Ferrari's day in the desert

Doug Nye

New enthusiasts often react with surprise as they begin to grasp the enormous breadth of motor racing which went on through the classic period of the 1950s. The World Championship Formula 1 and sports car scenes are well understood – well served by so many books, magazine features and websites – but there’s an even richer background tapestry of long-forgotten and obscure races run at all kinds of unlikely sounding venues.

Occasionally one is reminded of these lesser Internationals by uncovering new or long-forgotten photographs. Here’s one which I recently unearthed, showing the grid formed up for the two-hour Grand Prix du Senegal at Dakar, in March 1956. Mr Ferrari was perfectly amenable to his contracted drivers running his works sports cars in any potentially money-earning race – and particularly among a potential market – almost anywhere in the world. His man Maurice Trintignant qualified on pole in the big 3.2-litre Ferrari 857 Sport, with its two distinctive bonnet-top blisters clearing the tall four-cylinder engine’s cam-boxes. He faced the Maseratis of Jean Behra, Cesare Perdisa and Benoît Musy and won handsomely, while Harry Schell and Jean Lucas finished second and fourth behind him – bracketing Behra – in Ferrari 750 Monzas.

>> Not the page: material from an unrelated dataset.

Computed values

When BaSr3F8 in R-3m is calculated with PBEsol, the volume per atom is 16.9 Å³/atom.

Study the photo carefully, and back there on the outside of row three is the curvaceous shape of a D-type Jaguar – Duncan Hamilton’s car ‘OKV 1’ driven that time-misted weekend by Graham Whitehead. Above all it’s the Dakar grandstand which tickles me – economising on scaffolding the Senegalese first threw up an enormous man-made sand dune on which to build it. Eat your heart out, Hermann Tilke.